At proceedings held on April 18, 2007, the trial court indicated it wished to have Rodriguez prepare a financial statement for the court. The court indicated it needed more information regarding Rodriguez’s finances in order to “have a sense of whether or not Mr. Rodriguez really [was] doing everything he [could] to pay substantial restitution.” The court continued, “If I think that he is doing everything he can and I think the amount in that context is substantial, then I am inclined to put Mr. Rodriguez on probation. If not, then I think it makes a lot more sense to sentence Mr. Rodriguez to prison at this time because, if he is not trying, I don’t have much confidence that he is going to . . . continue to make restitution during the course of probation . . . .” Accordingly, sentencing was continued for 30 days to enable Rodriguez to prepare and submit to the court a financial statement.
At proceedings held on May 31, 2007, following a lengthy discussion between the court and the parties, the trial court determined liability for the restitution owed should be joint and several between Rodriguez and Flores. The court stated: “[T]his was really one scheme. And although we don’t really know how Mr. Rodriguez and [Flores] divided up the money or whether they were each just taking the money from the phones that they put their names on or that were shipped . . . to the address that they had control of, it seems to me they were both in control of the operation per se. And it seems like it would be not only impossible to try to apportion restitution as to the two defendants, I don’t think it would be appropriate. It does seem like Mr. Rodriguez and Mr. Flores were working in conjunction with each other. It was Mr. Rodriguez’[s] business. Mr. Flores worked for him. [¶] And . . . to the extent that they each took on different tasks at different times, it does seem at a minimum they were working in concert with each other and certainly aiding and abetting each other in the course of the scheme. [¶] I think joint and several liability is appropriate.”
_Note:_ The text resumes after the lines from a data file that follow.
Computed values

| formula | symmetry | system | observed | functional | remark | calculated band gap [eV] |
|---|---|---|---|---|---|---|
| CaH2O2 | - | free-standing 2D crystal, strained -1.5% along both in-plane axes | - | HSE06@PBE | - | 5.37 |
| WMoS4 | P-6m2 | +2% (0001) biaxial strain, out-of-plane dimension fixed | unstrained WMoS4 (alloy, P63/mmc): band gap = 1.4 eV (photoluminescence at ambient conditions) | GFN1-xTB (tight binding) | doubtful: it relaxed to a cell whose proportions differ from the given one's by over 8% | 0.55 |
| Zn2SnGeO6 | R3 | - | - | HSE06@PBE | - | 3.69 |
| Cu2WS2Se2 | Fmm2 | P = 6 GPa | - | r2SCAN+rVV10 | - | 0.63 |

DFT results

When interstitial Cu in α-TeO2 [P41212] is calculated with DFT-r2SCAN (remark: the spin is unsure; a lower state may be missing), the number of unpaired electrons (q = +3) is 0.0, the number of unpaired electrons (q = +2) is 1, the number of unpaired electrons (q = +1) is 0.0, the number of unpaired electrons (q = -1) is 0.0 and the local magnetic moment on the Cu atom in charge state +2, within its PAW sphere is 0.56 μ_B.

At the same proceedings, Rodriguez brought to court a check in the amount of $275. The court directed Rodriguez to, from that time forward, pay to Nextel a minimum of $200 per month. The trial court determined that, in its view, “given [Rodriguez’s] somewhat limited means,” he had made substantial restitution and was therefore eligible for probation. However, as a condition of probation, in addition to the monthly payments to Nextel, the trial court ordered Rodriguez to serve “300 hours of Caltrans.” The trial court then suspended imposition of sentence and placed Rodriguez on five years probation under, among others, the following terms and conditions: serve 25 days in the Los Angeles County jail, with credit given for 17 days actually served and 8 days of good time/work time; “perform 300 hours of Caltrans as directed by the probation officer;” “make restitution to . . . Sprint Nextel” in the remaining amount due of $131,725. The trial court then dismissed all remaining counts and allegations.
Rodriguez filed a timely notice of appeal on June 4, 2007.
This court appointed counsel to represent Rodriguez on appeal on September 20, 2007.
CONTENTIONS
Counsel filed an opening brief which raised no issues and requested this court to conduct an independent review of the record.
By notice dated October 18, 2007, the clerk of this court advised Rodriguez to submit within 30 days any contentions, grounds of appeal or arguments he wished this court to consider. No response has been received to date.
REVIEW ON APPEAL
We have examined the entire record and are satisfied Rodriguez’s counsel has complied fully with counsel’s responsibilities. (Smith v. Robbins (2000) 528 U.S. 259, 278-284; People v. Wende (1979) 25 Cal.3d 436, 443.)
DISPOSITION
The judgment (order granting probation) is affirmed.
We concur: KLEIN, P. J., CROSKEY, J.